James Werrell

Obama's candor about past is refreshing

Barack Obama's sin was honesty.

Addressing a high school class in Manchester, N.H., earlier this month, the presidential candidate admitted that he was "kind of a goof-off in high school." He added that he had "made some bad decisions," and "got into drinking and experimented with drugs."

"There was a whole stretch of time that I didn't really apply myself a lot," Obama said. "It wasn't until I got out of high school and went to college that I started realizing, 'Man, I wasted a lot of time.'"

One might think he would get credit for having straightened up while he was in college. For many of his peers, the drinking and experimentation with drugs didn't let up during their college years.

But Obama was chastised by former Massachusetts governor and Republican presidential candidate Mitt Romney, who called the admission a "huge error."

"It's just not a good idea for people running for president of the United States, who potentially could be the role model for a lot of people, to talk about their personal failings while they were kids, because it opens the doorway to other kids thinking, 'Well, I can do that, too,'" Romney said.

Under the circumstances, Obama had little choice but to tell the truth. He had been guilty of committing candor when writing about his youth in his memoir, "Dreams from My Father," so it was on the record already.

Another Republican candidate, former New York Mayor Rudy Giuliani, had a more tempered response.

"I respect his honesty in doing that," Giuliani said of Obama. "I think that one of the things we need from our people who are running for office is not this pretense of perfection."

Giuliani, who has a colorful personal life of his own, probably is hoping the voters won't expect perfection from him, either. Romney, by contrast, whose personal life is as wholesome as skim milk, may have been trying to emphasize that he has nothing to hide.

But the clean-living Romney is more the exception than the rule. The Office of National Drug Control Policy reports that, in a 2005 survey, nearly 45 percent of the nation's high school seniors had used marijuana at least once in their lives. At least 80 percent of seniors have consumed alcohol, and 62 percent have been drunk at least once.

Is Romney saying that more than 60 percent of high school seniors are unqualified to ever run for president? Or is he just saying they should never reveal past drug or alcohol use?

The question about drugs and alcohol can come up in any campaign, especially since baby boomers started running for office. Presidential candidates have tried to finesse the answer in different ways.

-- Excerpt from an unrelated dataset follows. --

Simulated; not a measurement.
{"formula": "Pt(NH3)2(OH)2Cl2", "space_group": "P2_1/m", "property": "electric field gradients and quadrupole couplings", "method": {"name": "r²SCAN+rVV10", "program": "dft", "known_error": "In our tests on 74 crystals, 83 quadrupole couplings of various elements lay typically 10% from the measured ones, and within 25% four times in five, though small ones can be far off."}, "notes": ["The gradients are for atoms at rest. Vzz is the tensor's principal value of largest size. A coupling is the size of eQVzz/h, for the isotope's tabulated quadrupole moment Q (Stone, IAEA, INDC(NDS)-0833, 2021). A site's number counts its element's sites in the structure's order.", "Spin–orbit coupling is left out, which can move the gradients at and beside Pt. In our tests it moved some heavy elements' by next to nothing, and Bi's in Bi₂Se₃ by over half.", "Our tests had no ²H, and no ¹⁴N in a molecule. Where water or a CH₃, NH₃ or NH₄ group turns, a measured coupling is an average, and can be far smaller.", "The remaining notes are on the crystal's structure and ground state.", "In a crystal of molecules, the gap in r²SCAN+rVV10 was typically 35 to 45% narrower than by G₀W₀ in our tests."], "caution": "Some of these results are doubtful; see the notes after them.", "values": {"sites": {"N": {"Vzz_1e21_V_per_m2": 0.97, "asymmetry": 0.93, "isotope": "14N", "quadrupole_coupling_size_MHz": 0.48, "highest_NQR_line_MHz": 0.471}, "H1": {"Vzz_1e21_V_per_m2": 3.9, "asymmetry": 0.11, "isotope": "2H", "quadrupole_coupling_size_MHz": 0.27, "highest_NQR_line_MHz": 0.21}, "H2": {"Vzz_1e21_V_per_m2": 3.92, "asymmetry": 0.12, "isotope": "2H", "quadrupole_coupling_size_MHz": 0.271, "highest_NQR_line_MHz": 0.211}, "H3": {"Vzz_1e21_V_per_m2": 2.92, "asymmetry": 0.04, "isotope": "2H", "quadrupole_coupling_size_MHz": 0.202, "highest_NQR_line_MHz": 0.153}, "H4": {"Vzz_1e21_V_per_m2": 2.71, "asymmetry": 0.03, "isotope": "2H", "quadrupole_coupling_size_MHz": 0.187, "highest_NQR_line_MHz": 0.142}, "H5": {"Vzz_1e21_V_per_m2": 3.33, "asymmetry": 0.01, "isotope": "2H", "quadrupole_coupling_size_MHz": 0.23, "highest_NQR_line_MHz": 0.173}, "Pt": {"Vzz_1e21_V_per_m2": null}, "O1": {"Vzz_1e21_V_per_m2": -14.9, "asymmetry": 0.66, "isotope": "17O", "quadrupole_coupling_size_MHz": 9.23, "highest_NQR_line_MHz": 2.58}, "O2": {"Vzz_1e21_V_per_m2": -15.2, "asymmetry": 0.61, "isotope": "17O", "quadrupole_coupling_size_MHz": 9.44, "highest_NQR_line_MHz": 2.66}, "Cl1": {"Vzz_1e21_V_per_m2": 22.4, "asymmetry": 0.12, "Vzz_axis": "towards a neighbouring Pt", "isotope": "35Cl", "quadrupole_coupling_size_MHz": 44.3, "highest_NQR_line_MHz": 22.2}, "Cl2": {"Vzz_1e21_V_per_m2": 22.8, "asymmetry": 0.06, "Vzz_axis": "towards a neighbouring Pt", "isotope": "35Cl", "quadrupole_coupling_size_MHz": 45.0, "highest_NQR_line_MHz": 22.5}}}, "structure": {"cell": {"a": 6.379, "b": 7.395, "c": 6.565, "beta": 89.34}, "sites": [["N", "4f", 0.2018, 0.0259, 0.2636], ["H", "2e", 0.1818, 0.25, 0.7018], ["H", "2e", 0.8295, 0.25, 0.1045], ["H", "4f", 0.1123, 0.0739, 0.1459], ["H", "4f", 0.146, 0.0817, 0.3981], ["H", "4f", 0.3515, 0.0712, 0.2423], ["Pt", "2e", 0.7961, 0.25, 0.7333], ["O", "2e", 0.0763, 0.25, 0.5958], ["O", "2e", 0.9404, 0.25, 0.0013], ["Cl", "2e", 0.4694, 0.25, 0.8966], ["Cl", "2e", 0.6483, 0.25, 0.4088]], "relaxed_in": "r²SCAN+rVV10", "starting_structure": "a calculated one from the Open Quantum Materials Database"}, "ground_state": {"method": "r²SCAN+rVV10", "program": "dft", "energy_above_hull_meV_per_atom": 73, "magnetic_order": "none"}, "notes_on_the_results": {"notes": ["In 10²¹ V/m², Vzz comes out as −22.5 (asymmetry 0.03) at Pt. That isn't given as a value, since it's what is left of large parts that cancel, on which our codes have disagreed.", "By Löwdin's projections, Cl1's p orbital along the axis of Vzz holds 1.59 electrons, and the two across it 1.95 each on average; Cl2's p orbital along the axis of Vzz holds 1.58 electrons, and the two across it 1.96 each on average. These counts move charge from anions to cations, so they compare only between sites with like neighbours, and to about 0.03 electron. In our tests such counts followed large changes of a gradient, but not always those of about 10%.", "Where the asymmetry is near 1, Vzz's sign and axis say little."]}, "run_times": {"this_property": ["r²SCAN+rVV10 single point with electric field gradients (30 atoms, 128 k-points): 8 s on 16 vCPUs (AMD EPYC).", "r²SCAN+rVV10 single point (30 atoms, 128 k-points): 14 s on 16 vCPUs (AMD EPYC).", "Together these used 5.9 vCPU-minutes."]}}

Bill Clinton famously claimed not to have inhaled. As often was the case, Clinton may have been trying to have it both ways, hoping to appease the anti-drug voters while earning points with the Woodstock generation for at least trying to smoke pot.

George W. Bush confessed to "youthful indiscretions" and left it at that. This open-ended response leaves much to the imagination, although Bush was candid about his battle with alcohol that lasted well into middle age.

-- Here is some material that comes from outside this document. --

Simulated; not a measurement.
{"formula": "MnFeCo14", "space_group": "Cmmm", "property": "relaxed structure and formation energy", "method": {"name": "r²SCAN", "program": "dft", "known_error": "On magnetic metals in our tests, it missed measured formation enthalpies by 0.08 eV per atom and volumes by 2% on average. Its competing phases and elements may have used any of our builds. Put on one zero, their energies agreed within 0.13 meV per atom in nine of ten, but about one magnetic run in fifty ended in another state."}, "notes": ["A learned potential took the relaxation's first steps, and DFT finished it. No distortion of lower symmetry was looked for, except any that an order of spins or orbitals brings, so the crystal may be unstable against one.", "The hull is built from a list of measured and predicted phases of these elements, in the same method. Most of those were relaxed by a learned potential and then loosely by DFT, which in a few left the potential's cell as it was.", "In our tests the cohesive energies of 22 transition metals missed by 0.4 eV per atom on average, and a compound carries its elements' errors in proportion.", "The states at the Fermi level are averaged over about 0.1 eV.", "A label such as Co1 counts that element's sites, in the structure's order.", "The formation energy is relative to antiferromagnetic δ-Mn (lower in r²SCAN than its usual form), ferromagnetic bcc Fe and ferromagnetic fcc Co (lower in r²SCAN than its usual form).", "Our list of phases has no other structure of this formula, so none was compared.", "r²SCAN puts the magnetic metals Cr, Fe and Co too low in energy beside many of their compounds, so one that has been made can seem unstable, most of all where that element is among its competing phases. In our tests, the formation energies of CoSb, Co₂P, Zr₂Co, HfCo₂, FeGe, FeSi and Cr₃Si lay about 0.1 to 0.2 eV per atom above measured ones, but those of Pt's alloys with Cr or Fe (CrPt₃, FePt, FePt₃ and Fe₃Pt) lay about as far below.", "r²SCAN can give a metal moments that are too large, or that the real one lacks, and can choose the wrong order."], "caution": "Some of these results are doubtful; see the notes after them.", "values": {"formation_energy_eV_per_atom": -0.056, "energy_above_hull_meV_per_atom": 2, "cohesive_energy_eV_per_atom": 4.69, "band_gap_eV": 0.0, "states_at_fermi_level_per_eV_per_atom": 0.83, "unenhanced_sommerfeld_coefficient_mJ_per_K2_per_mol_of_atoms": 1.95, "density_g_per_cm3": 8.7, "volume_Å3_per_atom": 11.16, "magnetic_order": "ferromagnetic", "kind_of_order_is_decided_in_this_method": true, "net_moment_μB_per_formula_unit": 33.05, "dimensions_of_bonding": 3, "is_polar": false, "nearest_neighbours_Å": {"Co–Co": 2.41, "Fe–Co": 2.44, "Mn–Co": 2.44}, "neighbours": {"Mn": "12 Co (4 at 2.44, 4 at 2.47 and 4 at 2.81 Å) and 2 Fe at 2.82 Å", "Fe": "12 Co (4 at 2.44, 4 at 2.45 and 4 at 2.83 Å) and 2 Mn at 2.82 Å", "Co1, Co2 and Co4": "14 Co (8 at 2.41 to 2.44 and 6 at 2.80 to 2.82 Å)", "Co3": "2 Mn at 2.44 Å, 2 Fe at 2.44 Å and 10 Co (4 at 2.45, 2 at 2.82 and 4 at 2.83 Å)", "Co5": "12 Co (8 at 2.43 to 2.45 and 4 at 2.80 to 2.82 Å), 1 Mn at 2.81 Å and 1 Fe at 2.83 Å", "Co6": "12 Co (6 at 2.41 to 2.44 and 6 at 2.78 to 2.85 Å), 1 Fe at 2.45 Å and 1 Mn at 2.47 Å"}, "lowest_mixture_of_other_formulas": [{"formula": "Co", "share_of_atoms": 0.688}, {"formula": "MnFeCo3", "space_group": "P2/m", "share_of_atoms": 0.312, "formation_energy_eV_per_atom": -0.186, "structure_is_from": "our own calculations"}], "energy_above_that_mixture_meV_per_atom": 2}, "structure": {"cell": {"a": 5.633, "b": 7.957, "c": 7.968}, "sites": [["Mn", "2a", 0, 0, 0], ["Fe", "2b", 0.5, 0, 0], ["Co", "2c", 0.5, 0, 0.5], ["Co", "2d", 0, 0, 0.5], ["Co", "4e", 0.25, 0.25, 0], ["Co", "4f", 0.25, 0.25, 0.5], ["Co", "8n", 0, 0.2489, 0.251], ["Co", "8o", 0.2532, 0, 0.2528]], "relaxed_in": "r²SCAN", "before_relaxation": {"source": "a calculated one from the Alexandria database", "space_group": "Amm2", "cell": {"a": 8.159, "b": 5.029, "c": 8.627}, "sites": [["Mn", "2a", 0, 0, 0], ["Fe", "2a", 0, 0, 0.5004], ["Co", "2b", 0.5, 0, 0.1622], ["Co", "2b", 0.5, 0, 0.6618], ["Co", "4c", 0.248, 0, 0.3268], ["Co", "4c", 0.2532, 0, 0.8259], ["Co", "4d", 0, 0.249, 0.7496], ["Co", "4e", 0.5, 0.2499, 0.4121], ["Co", "8f", 0.2567, 0.2487, 0.5799]]}}, "notes_on_the_results": {"notes": ["The crystal's relaxation moved far from the starting structure.", "The crystal's relaxation began in space group Amm2 with 16 atoms in the primitive cell, and ended within 0.03 Å of the higher symmetry of space group Cmmm."]}, "run_times": {"relaxation_and_ground_state": ["The learned potential PET-OMat, first guess at the structure, which DFT may not use (16 atoms): 13 s on 4 vCPUs (AMD EPYC).", "r²SCAN single point, 5 runs (16 atoms, spin-polarised): from 30 s (256 k-points, light settings) to 60 s (48 k-points) on 4 vCPUs, summing to 4.0 min.", "r²SCAN single point, 41 runs (spin-polarised): from 10 s (16 atoms, 256 k-points, light settings) to 58 s (32 atoms, 128 k-points, light settings) on 16 vCPUs, summing to 15 min.", "r²SCAN relaxation, 6 runs (16 atoms, spin-polarised): from 41 s (240 k-points, 4 steps) to 2.1 min (256 k-points, 12 steps) on 16 vCPUs (AMD EPYC), summing to 7.5 min.", "r²SCAN relaxation (16 atoms, 240 k-points, spin-polarised, 4 steps): 3.0 min on 4 vCPUs (AMD EPYC 9R45).", "r²SCAN relaxation (16 atoms, 1,152 k-points, spin-polarised, 4 steps): 10 s on one H100 GPU.", "r²SCAN single point, with its SCF unconverged, 5 runs (16 atoms, 256 k-points, spin-polarised, light settings): 5.9 to 19 min each on 4 vCPUs, summing to 53 min.", "r²SCAN single point, 19 runs (16 atoms, 256 k-points, spin-polarised, light settings): 46 s to 7.8 min each on 16 vCPUs (AMD EPYC), summing to 71 min.", "r²SCAN single point, 2 runs (16 atoms, 256 k-points, spin-polarised, light settings): 59 s to 2.2 min each on one H100 GPU.", "r²SCAN relaxation (16 atoms, 240 k-points, spin-polarised, 6 steps): 5.3 min on 16 vCPUs (AMD EPYC).", "r²SCAN single point with band energies (16 atoms, 1,152 k-points, bands at 200 k-points, spin-polarised): 89 s on 16 vCPUs (AMD EPYC).", "Together these used 31 vCPU-hours and 3.3 min of an H100."]}}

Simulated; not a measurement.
{"formula": "Cs3Tb3NpS8", "space_group": "R-3m", "property": "magnetic ground state among collinear orders", "method": {"name": "r²SCAN+rVV10", "program": "our DFT code", "known_error": "On compounds of Ce, Yb and the actinides in our tests, it told rightly whether a magnet has a net moment or is an antiferromagnet in 29 of 41, and gave moments to 30 of 43 that have no magnetic order."}, "notes": ["The moments are spins alone, and a site's is that within a sphere whose radius is about 0.4 of its atom's shortest bond.", "The values with spin–orbit coupling rest on a further run, with no atom moved and the spins started along c. All the others leave it out. That run, and the one without it on the same k-points, are VASP's in r²SCAN, since our DFT code can't add it with our PAW files that hold 4f electrons in the core. VASP's hold them there too. A small change in an actinide's spin doesn't show that the coupling matters little.", "Tb is calculated as trivalent, with its 4f electrons held in the core, so their moment and levels are left out. Its PAW file is pslibrary's, regenerated with an added f projector that was set by agreement with VASP.", "A partly filled 5f shell has several states in r²SCAN, and a calculation can end in one that is up to 0.1 eV per atom above the lowest, with another gap and another ranking of the magnetic orders.", "The moments on neptunium are the spins alone, without the orbital moment, which opposes the spin and is usually as large or larger. The real moments on neptunium, and their order, may be quite different, or they may vanish.", "r²SCAN puts the filled 5f levels of neptunium too high and the empty ones too low, so the real gap may be much wider than r²SCAN's.", "The ground state's values with spin–orbit coupling are our DFT code's without it, plus the changes that VASP finds in r²SCAN, since our DFT code can't add it with our PAW files that hold 4f electrons in the core.", "The nearest spins form triangles, whose three spins can't all be opposed. So a non-collinear order, which this search leaves out, may be lower."], "caution": "Some of these results are doubtful; see the notes after them.", "structure": {"cell": {"a": 8.056, "c": 24.466}, "sites": [["Cs", "9d", 0.5, 0, 0.5], ["Tb", "9e", 0.5, 0, 0], ["Np", "3a", 0, 0, 0], ["S", "6c", 0, 0, 0.2729], ["S", "18h", 0.1637, 0.8363, 0.0601]], "relaxed_in": "r²SCAN+rVV10", "starting_structure": "a calculated one from the Alexandria database"}, "values": {"magnetic_order_without_4f_moments": "antiferromagnetic", "kind_of_order_is_decided_in_this_method": true, "net_moment_without_4f_moments_μB_per_formula_unit": 0.0, "site_moments_without_4f_moments_μB": {"Np": [2.93, -2.93]}, "with_spin_orbit": {"sizes_of_spin_moments_without_4f_moments_μB": {"Np": 2.81}}, "without_it_on_the_same_k_points": {"sizes_of_spin_moments_without_4f_moments_μB": {"Np": 2.92}}, "list_of_orders": [{"order": "the ground state's order (spins opposed in 2/3 of the Np–Np pairs at 8.06 Å and 1/3 at 9.39 Å)", "energy_meV_per_magnetic_atom": -1.2}, {"order": "spins opposed in 2/3 of the Np–Np pairs at 8.06 Å and 2/3 at 9.39 Å", "energy_meV_per_magnetic_atom": -1.1}, {"order": "parallel spins", "energy_meV_per_magnetic_atom": 0}, {"order": "spins opposed in none of the Np–Np pairs at 8.06 Å and all at 9.39 Å", "energy_meV_per_magnetic_atom": 0.1}]}, "ground_state": {"method": "r²SCAN+rVV10", "program": "our DFT code", "energy_above_hull_meV_per_atom": 11}, "notes_on_the_results": {"notes": ["By their coarse meshes of k-points, the list's energies can be several meV off.", "Spins are opposed in 2/3 of the Np–Np pairs at 8.06 Å and in 1/3 at 9.39 Å. The spins form alternating (101) layers, 6.7 Å apart. With its spins parallel, the net moment is 3.00 μB per formula unit, which counts the spin outside the spheres too. The spins lie 8.1 Å or more apart and hardly couple, so they would be paramagnetic at all but the lowest temperatures.", "This is the lowest state found from five collinear starts. The list's distances and energies, per Np, are from rougher runs with fewer k-points, on the structure relaxed from parallel spins. With the full k-points, and relaxed only where that promised a gain, this state lies 1.2 meV per Np below parallel spins. Relaxing this order promised next to no gain, so its structure is the one to which the parallel start relaxed. The list leaves out the state without moments, which lies at +1997.", "The ground state's band edges weren't searched for again with spin–orbit coupling, so its gap with that may be too wide."]}}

But Obama's willingness to come clean about his all-too-common "bad decisions" as a high school student might pave the way for some refreshing frankness from others running for public office. It also seems unlikely that Obama will become the role model for young drug users: He dresses too neatly, works too hard and has no visible tattoos.

Obama might be a role model of a different sort, that of a man who, while he may have stumbled as a youth, later righted himself and became a success. And there are thousands like him, people with youthful indiscretions who now are living responsible, productive lives.

As Giuliani said, we need to stop looking for perfection -- or the semblance of perfection -- from our candidates. What we need most from them is honesty.